The retailer filed for a $100 million IPO with the Securities and Exchange Commission, though that figure is a placeholder that doesn’t necessarily reflect the final offering amount. Neiman Marcus intends to list the stock under the ticker symbol NMG, but hasn’t yet picked a stock exchange.
The move to go public comes less than two years after Neiman Marcus agreed to be bought for $6 billion by Ares Management and a Canadian pension plan. That deal came just a few months after Neiman Marcus had filed plans to go public in June 2013. The retailer was at one point a publicly traded company. It was acquired in 2005 for $5.1 billion by two private equity firms.

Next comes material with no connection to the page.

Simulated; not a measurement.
{"formula": "Mg3Mo2Al18", "space_group": "Fd-3m", "property": "vacancy", "of": {"defect": "Mo vacancy", "charge": 0}, "method": {"name": "r²SCAN supercell, relaxed in a fixed cell", "program": "dft", "known_error": "In 25 pure metals the vacancy's energy was 0.3 eV from the measured one on average and up to 1.1 eV off; no alloy or metallic compound was checked, and of magnetic compounds only two oxides, whose O vacancies were 0.3 and 0.9 eV too high."}, "notes": ["It is in a supercell of 92 atoms that repeats every 10.3 Å.", "In the compound the chemical potential of Mo is at most its element's, and wherever it is lower, the vacancy costs less by as much."], "structure": {"origin_choice": 2, "cell": {"a": 14.565}, "sites": [["Mg", "8a", 0.125, 0.125, 0.125], ["Mg", "16c", 0, 0, 0], ["Mo", "16d", 0.5, 0.5, 0.5], ["Al", "48f", 0.4837, 0.125, 0.125], ["Al", "96g", 0.0588, 0.0588, 0.3238]], "relaxed_in": "r²SCAN", "starting_structure": "a calculated one from the Materials Project"}, "values": {"formation_energy_with_its_atom_put_in_its_element_eV": 2.24, "the_same_with_no_atom_moved_eV": 2.72, "element_as": "bcc Mo (space group Im-3m)", "change_of_net_moment_muB": 0.0}, "ground_state": {"method": "r²SCAN", "program": "dft", "energy_above_hull_meV_per_atom": 0, "magnetic_order": "none"}, "notes_on_the_results": {"notes": ["Relaxing moves the nearest atoms: 12 Al by between 0.13 Å inwards and 0.01 Å outwards.", "A learned potential (PET-OMat) gave DFT its first guess, and found no other low minimum by pushing the atoms around this vacancy."]}, "run_times": {"this_property": ["The learned potential PET-OMat, relaxations of a supercell with a vacancy (91 atoms, 1 defect position): 27 s on 16 vCPUs (Intel Xeon).", "r²SCAN relaxation in a fixed cell, 2 runs (18 k-points, 4 steps): 18 s (91 atoms) and 31 s (92 atoms) on 16 vCPUs (AMD EPYC).", "r²SCAN single point, 5 runs: from 17 s (91 atoms, 18 k-points) to 64 s (91 atoms, 96 k-points) on 16 vCPUs (AMD EPYC), summing to 3.3 min.", "r²SCAN single point (46 atoms, 36 k-points): 26 s on 4 vCPUs (AMD EPYC).", "Together these used 75 vCPU-minutes.", "Its runs, timed or not, include those on the perfect crystal, but not any shared ones behind its element's energy."]}}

The latest filing was sparse on details about how Neiman Marcus intends to use the cash it will raise from the IPO, only saying the retailer intends to use proceeds to repay debt and use any remaining funds for “general corporate purposes.”
Neiman Marcus generated $4.8 billion in revenue for fiscal 2014, of which about 24% were transactions that occurred online. The company believes more than 75% of total luxury spending is digitally inspired, implying the retailer is highly exposed to online shopping trends. For the most recent quarter ended May 2, Neiman’s sales rose to $1.22 billion from $1.16 billion, helping the retailer swing to a profit from the year-earlier loss.
The company operates in the massive global luxury fashion market that is expected to grow from $308 billion this year to $354 billion by 2019, Neiman said in its SEC filing. The growth is expected to be stronger in international markets, most notably in Asia Pacific as well as the Middle East and Africa.